A very basic cypherpunk issue is privacy in communications and data retention. John Gilmore said he wanted “a guarantee — with physics and mathematics, not with laws — that we can give ourselves real privacy of personal communications.”
The secrecy of correspondence or literally translated as secrecy of letters, is a fundamental legal principle enshrined in the constitutions of several European countries.It guarantees that the content of sealed letters is never revealed, and letters in transit are not opened by government officials, or any other third party. It is the main legal basis for the assumption of privacy of correspondence.
The principle has been naturally extended to other forms of communication, including telephony and electronic communications on the Internet, as the constitutional guarantees are generally thought to also cover these forms of communication. However, national telecommunications privacy laws may allow lawful interception, i.e. wiretapping and monitoring of electronic communications in cases of suspicion of crime. Paper letters have, in most jurisdictions, remained outside the legal scope of law enforcement surveillance, even in cases of “reasonable searches and seizures”.
When applied to electronic communication, the principle protects not only the content of the communication, but also the information on when and to whom any messages (if any) have been sent (see: Call detail records), and in the case of mobile communication, the location information of the mobile units. As a consequence, in jurisdictions with a safeguard on secrecy of letters, location data collected from mobile phone networks has a higher level of protection than data collected by vehicle telematics or transport tickets.

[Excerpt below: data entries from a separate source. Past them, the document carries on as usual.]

Rh 31.704 13.924 7.65
Rh 32.009 0.839 7.724
Rh 34.77 0.955 7.702
Rh 37.538 1.086 7.681
Rh 12.607 1.247 7.652
Rh 40.314 1.221 7.659
Rh 23.824 7.293 7.662
Rh 26.491 7.27 7.661
Rh 29.16 7.291 7.662
Rh 21.16 7.357 7.663
Rh 31.826 7.352 7.662
Rh 34.484 7.447 7.663
Rh 18.507 7.456 7.666
Rh 15.878 7.583 7.681
Rh 37.122 7.566 7.673
Rh 13.291 7.742 7.723
Rh 39.725 7.71 7.705
Rh 34.305 14.039 7.682
Rh 36.904 14.182 7.709
Rh 13.514 14.338 7.733
Rh 39.507 14.319 7.73
Rh 0.423 14.427 7.747
Rh 39.245 20.887 7.742
Rh 0.26 20.987 7.73
Rh 11.084 21.003 7.729
Rh 2.967 21.057 7.723
Rh 5.671 21.086 7.721
Rh 8.376 21.067 7.722
Rh 0.58 7.864 7.771
Rh 10.748 7.88 7.8
Rh 10.9 14.44 7.751
Rh 3.044 14.491 7.762
Rh 5.663 14.512 7.77
Rh 8.281 14.496 7.765
Rh 33.753 20.635 7.808
Rh 36.52 20.767 7.763
Rh 3.115 7.909 7.86
Rh 5.66 7.875 7.913
Rh 8.213 7.888 7.885
Rh 2.727 3.541 8.327
Rh 5.598 3.55 8.288
Rh 8.47 3.543 8.308
Rh 36.07 3.17 8.439
Rh 14.108 3.325 8.405
Rh 38.828 3.302 8.414
Rh 41.604 3.441 8.381
Rh 11.318 3.469 8.366
Rh 22.541 9.511 8.427
Rh 25.179 9.468 8.421
Rh 27.818 9.467 8.421
Rh 30.457 9.506 8.426
Rh 19.909 9.594 8.436
Rh 33.093 9.586 8.434
Rh 35.717 9.698 8.446
Rh 32.954 16.171 8.437
Rh 30.584 2.962 8.472
Rh 33.324 3.054 8.457
Rh 17.29 9.713 8.451
Rh 38.323 9.835 8.468
Rh 14.689 9.859 8.477
Rh 12.102 10.006 8.515
Rh 40.914 9.983 8.503
Rh 1.802 10.084 8.544
Rh 35.545 16.317 8.473
Rh 38.149 16.457 8.497
Rh 12.256 16.589 8.51
Rh 40.77 16.573 8.51
Rh 1.706 16.656 8.517
Rh 4.346 16.701 8.523
Rh 6.985 16.704 8.523
Rh 9.623 16.667 8.518
Rh 35.018 22.852 8.534
Rh 37.778 22.985 8.508
Rh 40.526 23.104 8.489
Rh 1.567 23.199 8.474
Rh 9.782 23.215 8.472
Rh 4.304 23.256 8.467
Rh 7.043 23.263 8.466
Rh 4.38 10.106 8.573
Rh 6.945 10.101 8.577
Rh 9.517 10.087 8.555
Rh 4.181 5.672 8.902
Rh 7.027 5.668 8.889
Rh 1.251 5.631 9.029
Rh 9.921 5.642 8.969
Rh 12.839 5.542 9.119
Rh 40.089 5.519 9.145
Rh 26.484 5.084 9.224
Rh 29.188 5.107 9.222
Rh 21.071 5.178 9.214
Rh 31.895 5.173 9.216
Rh 18.355 5.279 9.201
Rh 34.607 5.27 9.204
Rh 15.623 5.404 9.176
Rh 37.33 5.388 9.185
Rh 29.122 11.675 9.181
Rh 31.743 11.733 9.195
Rh 34.359 11.836 9.212
Rh 16.052 11.989 9.237
Rh 36.964 11.971 9.233
Rh 34.145 18.441 9.233
Rh 39.076 25.2 9.245
Rh 0.14 25.319 9.223
Rh 11.216 25.34 9.218
Rh 2.901 25.405 9.204
Rh 5.673 25.44 9.196
Rh 8.449 25.417 9.2
Rh 13.456 12.138 9.266
Rh 39.562 12.115 9.259
Rh 0.464 12.235 9.29
Rh 10.856 12.248 9.299
Rh 3.066 12.298 9.32
Rh 5.662 12.311 9.334
Rh 8.256 12.3 9.326
Rh 36.742 18.589 9.269
Rh 39.378 18.711 9.28
Rh 0.334 18.808 9.282
Rh 11.001 18.823 9.282
Rh 3 18.874 9.282
Rh 5.669 18.9 9.283
Rh 8.336 18.883 9.282
Rh 33.53 24.933 9.288
Rh 36.308 25.068 9.266
Rh 33.005 13.975 9.982
Rh 35.604 14.11 10.011
Rh 38.204 14.253 10.035
Rh 1.614 21.026 10.041
Rh 9.729 21.04 10.04
Rh 4.32 21.078 10.036
Rh 7.023 21.083 10.036
Rh 12.208 14.394 10.057
Rh 40.813 14.378 10.054
Rh 1.733 14.465 10.071
Rh 4.354 14.506 10.083
Rh 6.972 14.509 10.085
Rh 9.59 14.474 10.074
Rh 35.145 20.702 10.095
Rh 37.885 20.829 10.066
Rh 40.603 20.94 10.051
Rh 36.4 22.92 10.836
Rh 39.153 23.047 10.813
Rh 0.198 23.155 10.796
Rh 2.935 23.233 10.785
Rh 8.413 23.245 10.784
Rh 11.152 23.174 10.794
Rh 5.673 23.266 10.781
Rh 33.633 22.782 10.866
Rh 19.551 0.901 0.749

Such guarantees require strong cryptography, so cypherpunks are fundamentally opposed to government policies attempting to control the usage or export of cryptography, which remained an issue throughout the late 1990s. The Cypherpunk Manifesto stated “Cypherpunks deplore regulations on cryptography, for encryption is fundamentally a private act.”
This was a central issue for many cypherpunks. Most are passionately opposed to various government attempts to limit cryptography — export laws, promotion of limited key length ciphers, and especially escrowed encryption.